Winterize all raw water and fresh water systems. If it's a raw water cooled engine then I prefer to keep the block full of anti-freeze to prevent internal corrosion from being exposed to air.

Acid wash only if necessary - hard to say without knowing how bad things are. Normally I recommend least harsh to start and only progress as needed. That said, there are always a few areas I need to hit with an acid hull cleaner but I do not do the entire hull.

Wrapping or covering it to prevent water intrusion from exposure, snow build up and melting/refreeze issues anyplace water water can seep into. If you are in a shed I would probably not wrap as it will certainly breath better. I would check it regularly and keep an eye out for unwanted wildlife making a home.

-Kevin
 
My recommendations are for oil/filter changes and gear lube changes every fall as part of winterization. This leaves the freshest oil and gear lube in your engine to prevent any corrosion from water being absorbed and gives you a chance to inspect for any water intrusion during the season. Should something have failed allowing water into the gear case you would not want the water to sit there all winter and it would give you a chance to remediate any issues.

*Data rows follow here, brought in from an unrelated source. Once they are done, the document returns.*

Computed values

V2IrPd (Pmmn, orthorhombic) by r²SCAN => net magnetic moment 0.00 μB per atom
PaPdSi (P3m1) by r²SCAN => width of hyperbolic range 0.00 eV, mean interband ε2 from 800 to 2500 nm 31
CaMg2Ge2 (P4/nmm) by r²SCAN => plasma frequency 4.78 eV, rms Fermi velocity 9.25 ×10⁵ m/s, resistivity times mean free path 25.2 ×10⁻¹⁶ Ω m², lowest plasma frequency 0.83 eV, highest plasma frequency 5.82 eV, resistivity times mean free path along best axis 17.3 ×10⁻¹⁶ Ω m²
CrNi2Rh5 (I4/mmm, tetragonal) by r²SCAN => interband ε2 (3 eV) 18, interband ε2 (5 eV) 4.7
Cs3Mo2Br9 (P63/mmc, hexagonal) by r2SCAN+U+rVV10 => distance to the next valence band of its spin 0.00 eV
NaPtF6 (R-3, rhombohedral) by r²SCAN => interband ε2 (0.5 eV) 1.8, interband ε2 (0.75 eV) 0.00, interband ε2 (1 eV) 0.00, interband ε2 (1.25 eV) 0.00, interband ε2 (1.5 eV) 0.00, interband ε2 (2 eV) 0.37
Pd6AgZn2 (Fmmm, orthorhombic) by r²SCAN => plasma frequency 5.97 eV, rms Fermi velocity 7.21 ×10⁵ m/s, resistivity times mean free path 10.8 ×10⁻¹⁶ Ω m², lowest plasma frequency 5.90 eV, highest plasma frequency 6.02 eV, resistivity times mean free path along best axis 10.5 ×10⁻¹⁶ Ω m²
beta-Li3PO4 (Pmn21, orthorhombic) by r²SCAN => electron density of states mass 0.62 m_e, effective density of conduction states at 300 K 1.2e+19 per cm³, distance to the next conduction band 2.18 eV, hole mass 4.8 m_e, hole density of states mass 4.4 m_e, effective density of valence states at 300 K 2.3e+20 per cm³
Compound	Symmetry	Case	Theory	Remark	Net spin moment of the cell [μB]	Largest spin moment on one atom [μB]
N$_8$Si$_3$Sn$_3$	P$\bar{6}$, No. 174	silicon-site bismuth (BiSi), 1-in-6 replacement	DFT-r2SCAN	doubtful: the k-mesh, or the interpolation on it, may be too coarse	0.333	0.077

Simulation summary

HSE run on TlLuZrS6 (Pmmm) finished: calculated minimum direct band gap = 0.97 eV
HSE run on CsBe4As3 (P4/mmm) finished: calculated minimum direct band gap = 1.34 eV
r²SCAN run on potassium azide (KN3) (C2/m) finished: calculated minimum direct band gap = 4.47 eV
HSE06+D3 run on KSbS2 (Pc) finished: calculated minimum direct band gap = 2.17 eV, mass density = 3.57 g/cm3, energy relative to the most stable decomposition products = 58 meV per atom [measured: KSbS2 (C2/c): band gap = 1.67 eV (polycrystal, 300 K, database entry flagged as not calculated); KSbS2 (monoclinic, C2/c): density = 3.26 g/cm³ (X-ray density)]
HSE run on copper(I) bromide (CuBr) (P6_3/mmc) finished: calculated minimum direct band gap = 2.09 eV [measured: CuBr (zincblende, F-43m): band gap = 3.0 eV (direct, approximate)]
HSE run on Cs2RaSrI6 (P2_1/c) finished: calculated minimum direct band gap = 4.97 eV
r2SCAN+U run on palmierite-type strontium orthovanadate finished: calculated minimum direct band gap = 4.28 eV [measured: optical gap = 3.75 eV (powder, diffuse reflectance edge)]
r²SCAN run on Ca3Mn2As2F4 (I4/mmm) finished: calculated minimum direct band gap = 1.20 eV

Sc3TaO (space group Pm-3m) by DFT-PBEsol => volume per atom 16.7 A^3/atom
TaCu₂ (space group I4/mmm) by rev-vdW-DF2 => mean density of states in a window of roughly ±0.4 eV centred on EF 0.740 states/eV per atom
Y₃ScC₂Te₂ (space group P3m1) by PET-OMat-S (machine-learned potential) => wavenumber of the lowest-lying optical phonon at the Brillouin zone centre (negative if imaginary) 68.62 cm^-1
ordered Sc₀.₅Al₀.₅N (space group P4/mmm), (001)-plane biaxial strain: +2.4%, cell clamped out of plane by DFT-HSE06 => average nearest-neighbor distance ⟨dNN⟩ 2.156 angstrom, smallest first-neighbour distance of scandium 2.156 angstrom, maximum first-shell bond length around scandium 2.204 angstrom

{"compound": "CdBeSe2", "space_group": "Pna2_1", "system": "temp. 300 K", "method": "r²SCAN", "ω at 50% κph accumulation (100 nm grains) [cm^-1]": 44, "ω at 90% κph accumulation (100 nm grains) [cm^-1]": 152}
{"compound": "Sr2Ag2SbP", "space_group": "P-6m2", "system": "temp. 300 K", "method": "r2SCAN+rVV10", "ω at 50% κph accumulation (100 nm grains) [cm^-1]": 53, "ω at 90% κph accumulation (100 nm grains) [cm^-1]": 145}
{"compound": "PtIn6Ga2O8", "space_group": "Fm-3m", "system": "temp. 600 K", "method": "r²SCAN", "ω at 50% κph accumulation (100 nm grains) [cm^-1]": 60, "ω at 90% κph accumulation (100 nm grains) [cm^-1]": 138}
{"compound": "KGe3As3", "space_group": "Pnma", "system": "temp. 600 K", "method": "r2SCAN+rVV10", "ω at 50% κph accumulation (100 nm grains) [cm^-1]": 52, "ω at 90% κph accumulation (100 nm grains) [cm^-1]": 119}
{"compound": "Ba3MnTa2O9", "space_group": "P-3m1", "system": "temp. 600 K", "method": "r2SCAN+U", "ω at 50% κph accumulation (100 nm grains) [cm^-1]": 79, "ω at 90% κph accumulation (100 nm grains) [cm^-1]": 335}
{"compound": "CuMgCoO4", "space_group": "Imma", "system": "temp. 600 K", "method": "r2SCAN+U", "ω at 50% κph accumulation (100 nm grains) [cm^-1]": 116, "ω at 90% κph accumulation (100 nm grains) [cm^-1]": 303}
{"compound": "ZrTeSeS", "space_group": "P21/m", "system": "at 600 K", "method": "r2SCAN+rVV10", "ω at 50% κph accumulation (100 nm grains) [cm^-1]": 50, "ω at 90% κph accumulation (100 nm grains) [cm^-1]": 114}
{"compound": "BiCo2BP2O10", "space_group": "P2_1/m", "system": "temp. 300 K", "method": "r2SCAN+U", "ω at 50% κph accumulation (100 nm grains) [cm^-1]": 64, "ω at 90% κph accumulation (100 nm grains) [cm^-1]": 246}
The reaction O-SiH2(NHtBu)* + H2O + H2O → O-SiH2(OH)* + tBuNH2 + H2O (co-reactant's ligand exchange; following O-H* + SiH2(NHtBu)2 → O-SiH2(NHtBu)* + tBuNH2; the grafted Si is bonded to one O of the surface) on SiO₂(101) surface (α-cristobalite) bearing 4.9 OH/nm² as single silanols (surface supercell of 1.63 nm²) was studied in RPBE//r2SCAN+rVV10 (remark: not checked against measurements), where its energy of co-adsorbing both molecules ahead of reaction (negative when bound) equals -0.59 eV, its reaction energy ΔE, separated reactants → separated products equals -0.59 eV, its reaction energy at the most stable site found, from separated reactants to separated products equals -0.69 eV, its reaction energy from separated reactants to adsorbed products, before desorption equals -0.59 eV and its energy change on desorption of both gaseous reaction products equals 0.00 eV.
rev-vdW-DF2 predicts that CNC(CH2)NC/Ru(0001) has a net Bader charge on the adsorbate of -1.32 e, a work function change on adsorption (one adsorbate per 1.02 nm²) of -0.06 eV and a highest harmonic wavenumber of the adsorbate of 3082 cm-1.

r2SCAN+rVV10 predicts that BCl3 on a-SiO2 with 2.1 Me3SiO and 2.1 OH per nm² (adsorbed as the whole molecule, 0.69 per square nanometre) (remark: distant slab atoms move, so it may depend on the cell's size; one small patch, and a learned potential made the glass; the surface is metastable, as it has a lower form; at best metastable, as a reacted form is lower in r2SCAN+rVV10) has a net Bader charge on the adsorbate of -0.02 e and a vacuum level shift on adsorption of 0.27 eV.

rev-vdW-DF2 gives H2 on Mo(110) with 10.7 preadsorbed O atoms per nm² (1.12 nm² surface supercell) (remark: the layer has a lower arrangement that the search missed) a net Bader charge on the adsorbate of -0.07 e, a work function change on adsorption of -0.09 eV and a highest harmonic wavenumber of the adsorbate of 2989 cm-1.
Calculated properties

* ordered ZnGe0.5Si0.5N2 in P21, Co_Zn defect, crystallographic site 2a located at 0.08, 0, 0.37: r2SCAN with HSE06 band edges N_unpaired (q = +1) 4, N_unpaired (q = 0) 3, N_unpaired (q = -1) 2
* TlScMo2O8 in P-3m1, (10-10) face, terminated by O (out of MoO2), with MoO (out of MoO2) and 2 O beneath, from the bulk band edges: HSE06 ionisation energy 9.85 eV
* Pd2Si in P4/nmm, (100) face, terminated by half a plane of Pd2Si, with Pd2Si beneath: r2SCAN surface energy per unit area 1.38 J/m2
* Ba2CaAl2P4 in C2/m, Si on Al's site: HSE06 (0/+1) level relative to the valence band maximum 1.00 eV, (0/+1) level's depth below the conduction band minimum 0.02 eV
* BaAlSiH in P3m1, (10-10) surface, ending in AlH over Si, from the bulk band edges: r2SCAN conduction band minimum below the vacuum level 4.73 eV
* AlN, Ni_Al defect, growth conditions giving the lowest defect formation energy: r2SCAN with HSE06 band edges formation energy E_f of the defect with charge +3 for a Fermi level at the top of the valence band 2.46 eV, formation energy E_f of the defect with charge +2 for a Fermi level at the top of the valence band 1.97 eV, formation energy E_f of the defect with charge +1 for a Fermi level at the top of the valence band 2.07 eV, formation energy E_f of the defect with charge 0 for a Fermi level at the top of the valence band 2.85 eV, formation energy E_f of the defect with charge -1 for a Fermi level at the top of the valence band 5.53 eV, formation energy E_f of the defect with charge -2 for a Fermi level at the top of the valence band 10.34 eV
* HgGa4As4S in R3m, (01-120) face, S-terminated, with HgGa4As4 beneath and, on the other side, HgGa4As4-terminated, with S beneath: r2SCAN γ_avg 0.64 J/m2, half the trace of the mean surface stress tensor (tensile positive) 0.5 N/m
* wurtzite CdS in P63mc, S_i defect, growth conditions giving the lowest defect formation energy: r2SCAN+rVV10 with HSE06 band edges ΔHf (EF = E_VBM + Eg/2) 1.47 eV
* Ca6Al7O16 in I-43d, neutral V_Ca defect, Ca-rich: r2SCAN formation energy before geometry optimization 3.65 eV
* (GdxY1−x)2Ti2O7 (x = 0.75) in Fd-3m, random substitutional alloy: r2SCAN enthalpy of formation -3.60 eV per atom
* La11V4O26 in P-1, (010) surface, ending in O over O and O: r2SCAN surface energy per unit area 0.53 J/m2
* C18H30CdN4O6S2 in P-1, (110) face, terminated by H (out of C3H), with H, H (out of CNH), C (out of CH), H, half a plane of H, H (out of CH), CN (out of CNH), CH, 2 H, OH3, 3 C (out of C3H) and C beneath, from the bulk band edges: r2SCAN+rVV10 conduction band minimum below the vacuum level 2.20 eV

Winterize all raw water and fresh water systems. If it's a raw water cooled engine then I prefer to keep the block full of anti-freeze to prevent internal corrosion from being exposed to air.

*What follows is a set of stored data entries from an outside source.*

Q: What does r2SCAN give for ordered Ta$_{0.6}$Nb$_{0.4}$ in I4/mmm?
A: The resistivity at 300 K is 18.1 μΩ cm.

Task: estimate the HSE06 result for ZrNbAlC in P6$_3$mc.
Answer: formation energy -0.74 eV/atom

Computed values

bare (111)-oriented copper surface, N atom (bonded to 2 C and Si, and to Cu of the surface; one of 2 alike) of intact adsorbed SiMe2(NMe2)2, surface coverage 1.14 nm⁻² by r2SCAN ΔSCF on r2SCAN+rVV10 geometries (remark: not checked against measurements) -> initial-state part of the N 1s shift (relative to N bonded to 2 C and Si in gaseous SiMe2(NMe2)2, after adding the adsorbate-free surface's work function) 2.83 eV
bare (100) face of TiN, N atom (bonded to 2 C and Hf, and to Ti of the surface; N-C 1.46 Å, N-Hf 2.10 Å, N-surface Ti 2.39 Å) of intact adsorbed Hf(NMe2)4, surface coverage 0.86 nm⁻² by r2SCAN ΔSCF on r2SCAN+rVV10 geometries (remark: its lab check passed, but had no case like this) -> ΔBE_initial(N 1s) vs. substrate peak 1.17 eV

Simulation summary

r²SCAN run on CaRuIrSi₂ [I4̄m2], neutral Ir vacancy, 25-atom supercell finished: mean density of states in a window of roughly ±0.4 eV centred on EF = 0.463 states/eV per atom
r²SCAN run on HfIrCu₄ [F4̄3m], Au at the Ir position, 1 in every 4 substituted finished: mean density of states in a window of roughly ±0.4 eV centred on EF = 0.518 states/eV per atom
r²SCAN run on TiIrCoAl [P4mm], (110) slab, film thickness 10.6 Å finished: mean density of states in a window of roughly ±0.2 eV centred on EF = 0.394 states/eV per atom
HSE06 run on SrMg₂PtIn [I4mm] finished: computed Eg = 0.00 eV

Acid wash only if necessary - hard to say without knowing how bad things are. Normally I recommend least harsh to start and only progress as needed. That said, there are always a few areas I need to hit with an acid hull cleaner but I do not do the entire hull.

Wrapping or covering it to prevent water intrusion from exposure, snow build up and melting/refreeze issues anyplace water water can seep into. If you are in a shed I would probably not wrap as it will certainly breath better. I would check it regularly and keep an eye out for unwanted wildlife making a home.

-Kevin


Thank you very much Kevin! I'll skip the wash as its probably something I can take of myself. Good tip on the oil, I might as well go ahead and change them now.
Nice 340 you have!
Thanks
 
Agree with Kevin

Questions:

Do I need to have Engine Oil and Gear Oil replaced? Yes - leave clean oil in during the winter and then you are ready to go in the spring.

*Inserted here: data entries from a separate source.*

DFT results

nitrogen substituting for oxygen in amorphous indium gallium oxide with In:Ga = 2:1, in place of an O atom that had two Ga neighbors at 1.92 and 1.94 Å and one In neighbor at 2.06 Å by HISS (remark: a learned potential made the glass; not checked against measurements, and a related check on crystals missed; a single hole may be bound too weakly; one site in one model) => transition level below conduction band (+1/0) 0.35 eV, transition level below conduction band (0/-1) 0.56 eV, transition level above valence band (+1/0) 2.96 eV, transition level above valence band (0/-1) 2.76 eV
missing oxygen atom in a low-density amorphous InGaZnO₄ network of 5.24 g/cm³, 168-atom supercell, sample 7 by DFT (r2SCAN) (remark: a learned potential made the glass; not checked against measurements; the RPA puts such levels lower in energy) => transition level below conduction band (+2/0, between each charge's most stable site) -0.10 eV
oxygen vacancy (V_O) in amorphous indium gallium zinc oxide with In:Ga:Zn = 5:1:3, 3-site average, 3 In + 1 Zn around O by hybrid DFT (HSE06) (remark: a learned potential made the glass; not checked against measurements; the RPA puts such levels lower in energy; leaves out sites that trap nothing; some of its traps are shallow in r2SCAN, and may ionise in a larger cell) => transition level below conduction band (+2/0, with both charges kept at one site) -0.20 eV
chlorine substituting for oxygen in amorphous gallium zinc oxide with Ga:Zn = 1:2, oxygen site, original nearest neighbors: Ga 1.89 Å, Zn 1.96 Å, Zn 2.01 Å, Zn 2.02 Å by DD-PBE0 (remark: a learned potential made the glass; not checked against measurements; one site in one model; the ion has left its site, so it's more like an interstitial near a neutral vacancy; includes a lasting rearrangement of the glass) => transition level below conduction band (+1/-1) 0.06 eV
nitrogen substituting for oxygen in amorphous indium zinc oxide with In:Zn = 1:2, O site, first shell in the undefected cell: 2 Zn at 1.95, 1.98 Å + 2 In at 2.17, 2.28 Å by HSE06 (relaxed in HSE06) (remark: a learned potential made the glass; not checked against measurements, and a related check on crystals missed; the RPA puts such levels lower in energy; one site in one model) => transition level below conduction band (+1/-1) 0.39 eV
N on O's site in amorphous In-Ga-Zn oxide (In:Ga:Zn = 2:3:1), at an O site originally bonded to Ga at 1.91 Å, Zn at 1.95 Å, Zn at 1.98 Å, In at 2.20 Å by HSE06 (relaxed in HSE06) (remark: a learned potential made the glass; not checked against measurements, and a related check on crystals missed; one site in one model; includes a lasting rearrangement of the glass) => transition level below conduction band (+1/0) 0.80 eV, transition level above valence band (+1/-1) 1.70 eV, transition level above valence band (+1/0) 2.04 eV
O interstitial in an amorphous In-Zn mixed oxide (In:Zn = 1:5 by moles of metal), at a site where it rests at charge 0 as a peroxide ion, with O bonded to In at 2.16 Å, In at 2.21 Å, and O bonded to Zn at 1.97 Å, Zn at 2.00 Å by hybrid DFT (HSE06) (remark: a learned potential made the glass; not checked against measurements, and a related check on crystals missed; a single hole may be bound too weakly; one site in one model; a lower form of another sort isn't counted) => transition level below conduction band (0/-1) 0.42 eV, transition level below conduction band (-1/-2) 1.11 eV, transition level above valence band (0/-1) 1.55 eV, transition level above valence band (-1/-2) 0.86 eV
interstitial O in amorphous Ga-Zn oxide (Ga:Zn = 2:1), at a site where it rests at charge 0 as a peroxide ion, with O bonded to Ga at 2.04 Å, Ga at 2.21 Å, and O bonded to Zn at 1.94 Å, Ga at 2.03 Å by DFT (r2SCAN) (remark: a learned potential made the glass; not checked against measurements, and a related check on crystals missed; the RPA puts such levels lower in energy; one site in one model) => transition level below conduction band (0/-2) 1.48 eV
self-trapped holes (a peroxide at charge +2) in amorphous In-Ga-Zn oxide (In:Ga:Zn = 2:1:1), mean over sites at the top of the valence band by HSE06 (relaxed in HSE06) (remark: a learned potential made the glass; not checked against measurements, and a related check on crystals missed) => transition level below conduction band (+2/0) 1.41 eV, transition level below conduction band (+2/+1) 1.08 eV, transition level below conduction band (+1/0) 1.74 eV, transition level above valence band (+2/0) 0.97 eV, transition level above valence band (+2/+1) 1.30 eV, transition level above valence band (+1/0) 0.64 eV
one N atom replacing one O atom in amorphous In-Ga-Zn oxide (In:Ga:Zn atomic ratio 3:2:1), oxygen position formerly bound to one gallium (1.84 Å) and two indium atoms (2.08, 2.11 Å) by DD-PBE0 (remark: a learned potential made the glass; not checked against measurements, and a related check on crystals missed; one site in one model) => transition level below conduction band (+1/-1) 0.73 eV, transition level above valence band (+1/-1) 2.59 eV
Mg_B in free-standing monolayer h-BN by dielectric-dependent range-separated hybrid r²SCAN (remark: the conduction band edge is a weakly bound state; such values missed their lab check) => transition level below conduction band (+1/0) 6.55 eV, transition level below conduction band (0/-1) 4.57 eV
oxygen vacancy (V_O) in amorphous indium gallium zinc oxide with In:Ga:Zn = 1:2:1, 171-atom supercell, sample 5 by HSE06 (relaxed in HSE06) (remark: a learned potential made the glass; not checked against measurements; the RPA puts such levels lower in energy; corrected for the glass's own relaxation) => transition level below conduction band (+2/0, between each charge's most stable site) 0.32 eV
interstitial H in amorphous In-Ga-Zn oxide (In:Ga:Zn = 1:1:4), 156-atom sample no. 6 by DD-PBE0 (remark: a learned potential made the glass; not checked against measurements) => transition level below conduction band (+1/-1, between each charge's most stable site, counting only the hydride at -1) -0.44 eV, transition level below conduction band (+1/-1, between each charge's most stable site) -0.32 eV
oxygen interstitial defect in amorphous In-Ga-Zn oxide of metal composition In:Ga:Zn = 1:4:1, site where it relaxes to a peroxide ion in the 0 charge state, with one O coordinated to In at 2.19 and 2.19 Å and the other to Ga at 1.87 Å and In at 2.27 Å by DD-PBE0 (remark: a learned potential made the glass; not checked against measurements, and a related check on crystals missed; a single hole may be bound too weakly; one site in one model; includes a lasting rearrangement of the glass; a lower form of another sort isn't counted) => transition level below conduction band (0/-1) 1.46 eV, transition level below conduction band (-1/-2) 2.28 eV, transition level above valence band (0/-1) 2.49 eV, transition level above valence band (-1/-2) 1.67 eV
vacant O site in amorphous In–Ga oxide (In:Ga = 1:2), 180-atom supercell, sample 4 by DD-PBE0 (remark: a learned potential made the glass; not checked against measurements; corrected for the glass's own relaxation) => transition level below conduction band (+2/0, between each charge's most stable site) 0.27 eV
nitrogen substituting for oxygen in amorphous indium zinc oxide with In:Zn = 1:1, site-averaged value by HISS (remark: a learned potential made the glass; not checked against measurements, and a related check on crystals missed) => transition level below conduction band (+1/-1) 0.90 eV, transition level above valence band (+1/-1) 1.96 eV
oxygen interstitial defect in amorphous In-Ga-Zn oxide of metal composition In:Ga:Zn = 4:2:3, at a site where it rests at charge 0 as a peroxide ion, with O bonded to Ga at 1.89 Å, Zn at 2.09 Å, and O bonded to Ga at 2.05 Å, Zn at 2.25 Å, In at 2.40 Å by HSE06 (relaxed in HSE06) (remark: a learned potential made the glass; not checked against measurements, and a related check on crystals missed; the RPA puts such levels lower in energy; one site in one model) => transition level below conduction band (0/-2) 0.56 eV
interstitial O₂ molecule in a-InZnO with In:Zn = 5:1, site beside a cavity, triplet O₂ when q = 0, no metal–O bond at either end by HISS (remark: a learned potential made the glass; not checked against measurements, and a related check on crystals missed; one site in one model) => transition level below conduction band (0/-2) 0.47 eV, transition level below conduction band (0/-1) 0.58 eV, transition level below conduction band (-1/-2) 0.36 eV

Or will a basic winterization due? + fogging engine, drain water and backfill with anti-freeze (assume the shed is not heated)

Should I do an acid Hull wash? ($150-ish where I am). Do you have brown staining on the bottom that won't wash off? If so, then yes, but his is an easy DIY thing, spray on the acid based hull cleaner, then hose off.

Do you shrink wrap your boats? Mine will be stored in a shed. Just cover - I replace my cockpit cover canvas with a full cover during the winter - bought it at Wal-Mart. I am also stored in an un-heated building.
 
Yes. Change the engine oil. Check the outdrive lube for water. (Milky color means water). If the gear lube is the same color as new lube, let it go another season an then change annually. I always put my boats away clean so if it were mine, I would clean the entire boat including the bottom and shrink wrap it. Just depends on how much you enjoy shinny, new looking boats. Some folks are not that fussy.
 
I pull the bottom plug on the outdrive gear lube drain, just to make sure that there is no water there to freeze, and if there was, it gives me a reason to fix the leak. Put the screw back in, and top the reservoir off from the top if you have that setup.
I used the boat once this year, for 1.3 hours. Not about to change new fresh fluids in our dry climate just for that.